After Thales come the Pythagoreans. We are told that the Pythagoreans were the first to use the term μαθήματα (literally “subjects of instruction”) in the specialised sense of “mathematics”; they, too, first advanced mathematics as a study pursued for its own sake and made it a part of a liberal education. Pythagoras, son of Mnesarchus, was born in Samos about 572 B.C., and died at a great age (75 or 80) at Metapontum. His interests were as various as those of Thales; his travels, all undertaken in pursuit of knowledge, were probably even more extended. Like Thales, and perhaps at his suggestion, he visited Egypt and studied there for a long period (22 years, some say).

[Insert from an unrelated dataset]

0.4882], ["Si", 0.0, 0.6667, 0.4882], ["Si", 0.0, 0.1667, 0.4882], ["C", 0.1667, 0.6667, 0.4744], ["C", 0.3333, 0.0, 0.4744], ["C", 0.1667, 0.1667, 0.4744], ["C", 0.3333, 0.5, 0.4744], ["C", 0.5, 0.8333, 0.4744], ["C", 0.5, 0.3333, 0.4744], ["C", 0.6667, 0.6667, 0.4744], ["C", 0.8333, 0.0, 0.4744], ["C", 0.6667, 0.1667, 0.4744], ["C", 0.8333, 0.5, 0.4744], ["C", 0.0, 0.8333, 0.4744], ["C", 0.0, 0.3333, 0.4744], ["Si", 0.1667, 0.6667, 0.4332], ["Si", 0.3333, 0.0, 0.4332], ["Si", 0.1667, 0.1667, 0.4332], ["Si", 0.3333, 0.5, 0.4332], ["Si", 0.5, 0.8333, 0.4332], ["Si", 0.5, 0.3333, 0.4332], ["Si", 0.6667, 0.6667, 0.4332], ["Si", 0.8333, 0.0, 0.4332], ["Si", 0.6667, 0.1667, 0.4332], ["Si", 0.8333, 0.5, 0.4332], ["Si", 0.0, 0.8333, 0.4332], ["Si", 0.0, 0.3333, 0.4332], ["C", 1.0, 0.5, 0.4196], ["C", 0.1667, 0.8333, 0.4196], ["C", 0.0, 0.0, 0.4196], ["C", 0.1667, 0.3333, 0.4196], ["C", 0.3333, 0.6667, 0.4196], ["C", 0.3333, 0.1667, 0.4196], ["C", 0.5, 0.5, 0.4196], ["C", 0.6667, 0.8333, 0.4196], ["C", 0.5, 1.0, 0.4196], ["C", 0.6667, 0.3333, 0.4196], ["C", 0.8333, 0.6667, 0.4196], ["C", 0.8333, 0.1667, 0.4196], ["Si", 1.0, 0.5, 0.3783], ["Si", 0.1667, 0.8333, 0.3783], ["Si", 0.0, 0.0, 0.3783], ["Si", 0.1667, 0.3333, 0.3783], ["Si", 0.3333, 0.6667, 0.3783], ["Si", 0.3333, 0.1667, 0.3783], ["Si", 0.5, 0.5, 0.3783], ["Si", 0.6667, 0.8333, 0.3783], ["Si", 0.5, 1.0, 0.3783], ["Si", 0.6667, 0.3333, 0.3783], ["Si", 0.8333, 0.6667, 0.3783], ["Si", 0.8333, 0.1667, 0.3783], ["C", 0.1667, 0.6667, 0.3645], ["C", 0.3333, 0.0, 0.3645], ["C", 0.1667, 0.1667, 0.3645], ["C", 0.3333, 0.5, 0.3645], ["C", 0.5, 0.8333, 0.3645], ["C", 0.5, 0.3333, 0.3645], ["C", 0.6667, 0.6667, 0.3645], ["C", 0.8333, 0.0, 0.3645], ["C", 0.6667, 0.1667, 0.3645], ["C", 0.8333, 0.5, 0.3645], ["C", 0.0, 0.8333, 0.3645], ["C", 0.0, 0.3333, 0.3645], ["H", 0.1667, 0.6667, 0.3412], ["H", 0.3333, 0.0, 0.3412], ["H", 0.1667, 0.1667, 0.3412], ["H", 0.3333, 0.5, 0.3412], ["H", 0.5, 0.8333, 0.3412], ["H", 0.5, 0.3333, 0.3412], ["H", 0.6667, 0.6667, 0.3412], ["H", 0.8333, 0.0, 0.3412], ["H", 0.6667, 0.1667, 0.3412], ["H", 0.8333, 0.5, 0.3412], ["H", 0.0, 0.8333, 0.3412], ["H", 0.0, 0.3333, 0.3412], ["Si", 0.0015, 0.5004, 0.9995], ["Si", 0.1733, 0.8331, 0.9997], ["Si", 0.9975, 0.9961, 0.9991], ["Si", 0.1652, 0.3335,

It is difficult to disentangle from the body of Pythagorean doctrines the portions which are due to Pythagoras himself because of the habit which the members of the school had of attributing everything to the Master (αὐτὸς ἔφα, ipse dixit). In astronomy two things at least may safely be attributed to him; he held that the earth is spherical in shape, and he recognised that the sun, moon and planets have an independent motion of their own in a direction contrary to that of the daily rotation; he seems, however, to have adhered to the geocentric view of the universe, and it was his successors who evolved the theory that the earth does not remain at the centre but revolves, like the other planets and the sun and moon, about the “central fire”. Perhaps his most remarkable discovery was the dependence of the musical intervals on the lengths of vibrating strings, the proportion for the octave being 2 : 1, for the fifth 3 : 2 and for the fourth 4 : 3. In arithmetic he was the first to expound the theory of means and of proportion as applied to commensurable quantities. He laid the foundation of the theory of numbers by considering the properties of numbers as such, namely, prime numbers, odd and even numbers, etc. By means of figured numbers, square, oblong, triangular, etc. (represented by dots arranged in the form of the various figures) he showed the connexion between numbers and geometry. In view of all these properties of numbers, we can easily understand how the Pythagoreans came to “liken all things to numbers” and to find in the principles of numbers the principles of all things (“all things are numbers”).